For some temporary data migration task, I need to set up an NFS server. The UIDs on both machines do not match, so I somehow need to avoid permission issues.
Luckily, I thought, there's an all_squash
option. It says:
all_squash: Map all uids and gids to the anonymous user. Useful for NFS-exported public FTP directories, news spool directories, etc. The opposite option is no_all_squash, which is the default setting.

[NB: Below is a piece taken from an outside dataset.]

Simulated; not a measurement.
{"formula": "InGaVF6", "space_group": "P312", "property": "surface energy and band edges", "of": {"face": "(1 1 -2 0)", "termination": "F, with F at 0.21 Å, F at 0.41 Å and InGaV at 1.10 Å beneath it as cut"}, "method": {"name": "r²SCAN+U (U = 1 eV on V) on a slab, with HSE06 for the band edges that are marked so", "program": "dft", "known_error": "Magnets with a gap are untested, and on ten faces of other crystals ionisation energies were on average 0.8 eV too low in r²SCAN and 0.4 eV off in HSE06, and up to 1.7 and 1.1 too low. No slab in those tests had a U."}, "notes": ["The slab was started in the crystal's magnetic order, and no other was tried at the face.", "The moments are sizes, for each element's outermost atoms, however deep those lie. Each is within a sphere whose radius is about 0.4 of its atom's shortest bond, so a change in that bond at the face changes the value by that alone.", "The cut breaks 3.6 Ga–F (1.90 Å), 3.6 In–F (2.75 Å) and 3.6 V–F (2.09 Å) bonds per nm², for the two new faces together.", "With a U, the d or f electrons at a face may have several states, and no other was sought.", "The slab is bare and stoichiometric. A learned potential (PET-OMat) chose its cut and starting positions, from which r²SCAN+U relaxed it, with its middle held. A reconstruction may have been missed.", "The remaining notes are on the crystal's structure and ground state.", "In our tests on five chlorides and bromides, the gap in r²SCAN with a U was up to 1.5 eV too narrow. We have tested no fluoride, whose gap may be several eV too narrow.", "r²SCAN+U can choose the wrong magnetic order, or give one to a crystal that really has none."], "caution": "Some of these results are doubtful; see the notes after them.", "structure": {"cell": {"a": 5.356, "c": 5.915}, "sites": [["In", "1a", 0, 0, 0], ["Ga", "1d", "1/3", "2/3", 0.5], ["V", "1f", "2/3", "1/3", 0.5], ["F", "6l", 0.0262, 0.384, 0.3212]], "relaxed_in": "r²SCAN+U (U = 1 eV on V)", "starting_structure": "a calculated one from the Alexandria database", "slab": {"atoms": 108, "thickness_A": 16.1, "surface_cell": {"a": 9.28, "b": 11.83, "gamma": 90.0}}}, "values": {"surface_energy_J_per_m2": 0.51, "ionisation_energy_eV": 4.72, "electron_affinity_eV": 2.5, "ionisation_energy_hse06_eV": 5.34, "electron_affinity_hse06_eV": 2.15, "gap_at_face_eV": 2.22, "tensile_surface_stress_averaged_over_directions_N_per_m": 0.1, "outer_atoms_move_out_from_slab_middle_A": {"F": -0.24}, "moment_within_spheres_of_topmost_atoms_μB": {"V": 2.19}, "their_moment_within_spheres_in_the_crystal_μB": {"V": 2.29}}, "ground_state": {"method": "r²SCAN+U", "program": "dft", "energy_above_hull_meV_per_atom": 40, "magnetic_order": "antiferromagnetic", "kind_of_order_is_decided_in_this_method": false}, "notes_on_the_results": {"notes": ["Another cut of this face, which the learned potential puts about as low or lower, wasn't calculated to the end or failed a check.", "The remaining notes are on the crystal's structure and ground state.", "The magnetic order is undecided, since the lowest states are too close to rank with confidence.", "The gap depends on the order: in r²SCAN+U and on the same k-points, another state, with a net moment of 3.0 μB per formula unit, has a gap that is 0.07 eV narrower."]}, "run_times": {"this_property": ["The learned potential PET-OMat, first guess at the structure, which DFT may not use (18 atoms): 7 s on 4 vCPUs (Intel Xeon).", "The learned potential PET-OMat, screening and relaxations of candidate slabs, 7 runs: from 9 s (at most 96 atoms) to 4.2 min (at most 200 atoms, 1 face) on 16 vCPUs, summing to 18 min.", "r²SCAN+U relaxation in a fixed cell, 8 runs (spin-polarised, cell with vacuum): from 40 s (36 atoms, 6 k-points, 5 steps) to 17 min (216 atoms, 2 k-points, 14 steps) on 16 vCPUs (AMD EPYC), summing to 40 min.", "r²SCAN+U single point, 25 runs (spin-polarised): from 11 s (18 atoms, 54 k-points) to 29 min (216 atoms, 3 k-points, cell with vacuum) on 16 vCPUs (AMD EPYC), summing to 1.7 h.", "r²SCAN+U single point, 2 runs (18 atoms, spin-polarised): 34 s (48 k-points) and 36 s (40 k-points) on 4 vCPUs (AMD EPYC).", "r²SCAN+U single point, 3 runs (spin-polarised, cell with vacuum): from 27 min (144 atoms, 30 k-points) to 93 min (216 atoms, 18 k-points) on 32 vCPUs, summing to 2.8 h.", "r²SCAN+U single point with band energies, 4 runs (spin-polarised, cell with vacuum): from 88 s (54 atoms, 12 k-points, bands at 18 k-points) to 15 min (216 atoms, 3 k-points, bands at 9 k-points) on 16 vCPUs (AMD EPYC), summing to 29 min.", "r²SCAN+U single point with band energies (18 atoms, 30 k-points, bands at 1 k-point, spin-polarised): 23 s on 4 vCPUs (AMD EPYC).", "HSE06 single point with band energies (18 atoms, 30 k-points, bands at 3 k-points, spin-polarised): 75 s on 16 vCPUs (AMD EPYC).", "HSE06 single point, 3 runs (spin-polarised, cell with vacuum): from 1.9 min (36 atoms, 6 k-points) to 12 min (72 atoms, 4 k-points) on 16 vCPUs (AMD EPYC), summing to 21 min.", "Together these used 147 vCPU-hours.", "These runs were for 9 cuts of its faces together."]}}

To map to my desired user and group, I additionally specified anonuid=12345
and anongid=15101982
:
anonuid and anongid: These options explicitly set the uid and gid of the anonymous account. This option is primarily useful for PC/NFS clients, where you might want all requests appear to be from one user. As an example, consider the export entry for /home/joe in the example section below, which maps all requests to uid 150 (which is supposedly that of user joe).

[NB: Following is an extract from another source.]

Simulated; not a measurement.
{"formula": "Mn2CrVTe6", "space_group": "R3", "property": "relaxed structure and formation energy", "method": {"name": "r²SCAN+rVV10", "program": "dft"}, "notes": ["A learned potential took the relaxation's first steps, and DFT finished it. No distortion of lower symmetry was looked for, except any that an order of spins or orbitals brings, so the crystal may be unstable against one.", "The values with spin–orbit coupling rest on a further run, with no atom moved and the spins started along c. All the others leave it out.", "The hull is built from a list of measured and predicted phases of these elements, in the same method. Most of those were relaxed by a learned potential and then loosely by DFT, which in a few left the potential's cell as it was.", "In our tests the cohesive energies of 22 transition metals missed by 0.4 eV per atom on average, and a compound carries its elements' errors in proportion.", "The states at the Fermi level are averaged over about 0.1 eV.", "A label such as Mn1 counts that element's sites, in the structure's order.", "Our list of phases has no other structure of this formula, so none was compared.", "r²SCAN+rVV10 can give a metal moments that are too large, or that the real one lacks, and can choose the wrong order."], "structure": {"cell": {"a": 7.004, "c": 17.989}, "sites": [["Mn", "3a", 0, 0, 0], ["Mn", "3a", 0, 0, 0.4996], ["Cr", "3a", 0, 0, 0.1825], ["V", "3a", 0, 0, 0.6811], ["Te", "9b", -0.0004, 0.32, 0.0915], ["Te", "9b", -0.0004, 0.6779, 0.5912]], "relaxed_in": "r²SCAN+rVV10", "before_relaxation": {"source": "a calculated one from the Alexandria database", "space_group": "R3", "cell": {"a": 7.016, "c": 17.978}, "sites": [["Mn", "3a", 0, 0, 0], ["Mn", "3a", 0, 0, 0.4991], ["Cr", "3a", 0, 0, 0.1807], ["V", "3a", 0, 0, 0.6785], ["Te", "9b", 0.0007, 0.322, 0.0894], ["Te", "9b", 0.0023, 0.6788, 0.5893]]}}, "values": {"formation_energy_eV_per_atom": -0.472, "energy_above_hull_meV_per_atom": 40, "cohesive_energy_eV_per_atom": 3.54, "band_gap_eV": 0.0, "states_at_fermi_level_per_eV_per_atom": 0.31, "unenhanced_sommerfeld_coefficient_mJ_per_K2_per_mol_of_atoms": 0.72, "density_g_per_cm3": 6.38, "volume_Å3_per_atom": 25.47, "magnetic_order": "ferromagnetic", "kind_of_order_is_decided_in_this_method": true, "net_moment_μB_per_formula_unit": 13.08, "formation_energy_with_spin_orbit_eV_per_atom": -0.469, "band_gap_with_spin_orbit_eV": 0.0, "states_at_fermi_level_with_spin_orbit_per_eV_per_atom": 0.34, "dimensions_of_bonding": 3, "is_polar": true, "nearest_neighbours_Å": {"Cr–Te": 2.73, "Mn–Te": 2.74, "V–Te": 2.75}, "neighbours": {"Mn1": "6 Te (3 at 2.74 and 3 at 2.78 Å) [MnTe₆ octahedron, angles 86 to 98°]", "Mn2": "6 Te (3 at 2.74 and 3 at 2.79 Å) [MnTe₆ octahedron, angles 85 to 98°]", "Cr": "6 Te (3 at 2.73 and 3 at 2.78 Å) [CrTe₆ octahedron, angles 86 to 98°]", "V": "6 Te (3 at 2.75 and 3 at 2.77 Å) [VTe₆ octahedron, angles 86 to 97°]", "Te1": "2 Mn at 2.74 and 2.78 Å, 1 V at 2.75 Å and 1 Cr at 2.78 Å", "Te2": "1 Cr at 2.73 Å, 2 Mn at 2.74 and 2.79 Å and 1 V at 2.77 Å"}, "shortest_distances_of_other_pairs_Å": {"Mn–V": 3.26, "Mn–Cr": 3.28}, "lowest_mixture_of_other_formulas": [{"formula": "VTe2", "space_group": "Pa-3", "share_of_atoms": 0.3, "formation_energy_eV_per_atom": -0.547, "structure_is_by_analogy": true}, {"formula": "MnCr2Te4", "space_group": "Fd-3m", "share_of_atoms": 0.28, "formation_energy_eV_per_atom": -0.494, "structure_is_by_analogy": true}, {"formula": "MnTe", "space_group": "P4/nmm", "share_of_atoms": 0.24, "formation_energy_eV_per_atom": -0.568, "structure_is_from": "our own calculations"}, {"formula": "Mn2CrTe6", "space_group": "P-31m", "share_of_atoms": 0.18, "formation_energy_eV_per_atom": -0.409, "structure_is_from": "Alexandria"}], "energy_above_that_mixture_meV_per_atom": 40}, "notes_on_the_results": {"notes": ["Through its 6 Te, Mn1 shares a face with 1 Cr, edges with 3 V, and corners with 6 Mn (Mn–Te–Mn 131°) and 3 Cr. Through its 6 Te, Mn2 shares a face with 1 V, edges with 3 Cr, and corners with 6 Mn (Mn–Te–Mn 131°) and 3 V. Through its 6 Te, Cr shares a face with 1 Mn, edges with 3 Mn, and corners with 3 Mn and 6 V. Through its 6 Te, V shares a face with 1 Mn, edges with 3 Mn, and corners with 3 Mn and 6 Cr.", "The formation energy is relative to antiferromagnetic δ-Mn (lower in r²SCAN+rVV10 than its usual form), antiferromagnetic bcc Cr, bcc V and trigonal Te.", "The MnTe in the mixture lies 12 meV per atom below its usual form, which is in space group P6_3/mmc (COD 1537607)."], "on_the_method": {"known_error": "On compounds with a large volume per atom in our tests, it missed measured formation enthalpies by 0.06 eV per atom and volumes by 1.7% on average. Its competing phases and elements may have used any of our builds. Put on one zero, their energies agreed within 0.13 meV per atom in nine of ten, but about one magnetic run in fifty ended in another state."}}, "run_times": {"relaxation_and_ground_state": ["The learned potential PET-OMat, first guess at the structure, which DFT may not use (10 atoms): 7 s on 4 vCPUs (AMD EPYC).", "r²SCAN+rVV10 single point (10 atoms, 50 k-points, spin-polarised): 22 s on 4 vCPUs (AMD EPYC).", "r²SCAN+rVV10 single point, 36 runs (spin-polarised): from 9 s (10 atoms, 5×5×5 k-mesh, light settings) to 46 s (20 atoms, 196 k-points) on 16 vCPUs (AMD EPYC), summing to 12 min.", "r²SCAN+rVV10 relaxation, 3 runs (spin-polarised): from 23 s (10 atoms, 162 k-points, 4 steps) to 39 s (20 atoms, 81 k-points, 6 steps) on 16 vCPUs (AMD EPYC), summing to 96 s.", "r²SCAN+rVV10 single point with band energies (10 atoms, 7×7×7 k-mesh, bands at 172 k-points, spin-polarised): 57 s on 16 vCPUs (AMD EPYC).", "r²SCAN+rVV10 single point with density of states (10 atoms, 4×4×4 k-mesh, 8×8×8 k-mesh for the density of states, spin-polarised): 20 s on 16 vCPUs (AMD EPYC).", "r²SCAN+rVV10+SOC single point with density of states (10 atoms, 4×4×4 k-mesh, 8×8×8 k-mesh for the density of states): 65 s on 16 vCPUs (AMD EPYC).", "Together these used 4.2 vCPU-hours."]}}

Create a file on a client connected to the NFS share, and as expected I see the following behavior (uid/gid have been changed to 12345
):
$ touch test && ls -l test
-rw-rw-r-- 1 12345 12345 0 Aug 25 18:10 test
However, files which already exist on the share, still have their original uid and gid:
$ ls -l existing-file
-rw-rw-r-- 1 98765 98765 0 Aug 25 18:11 existing-file
Am I not understanding things correctly? I had assumed that all_squash
would simply squash all files uids and gids? If that's not the case, can this be achieved?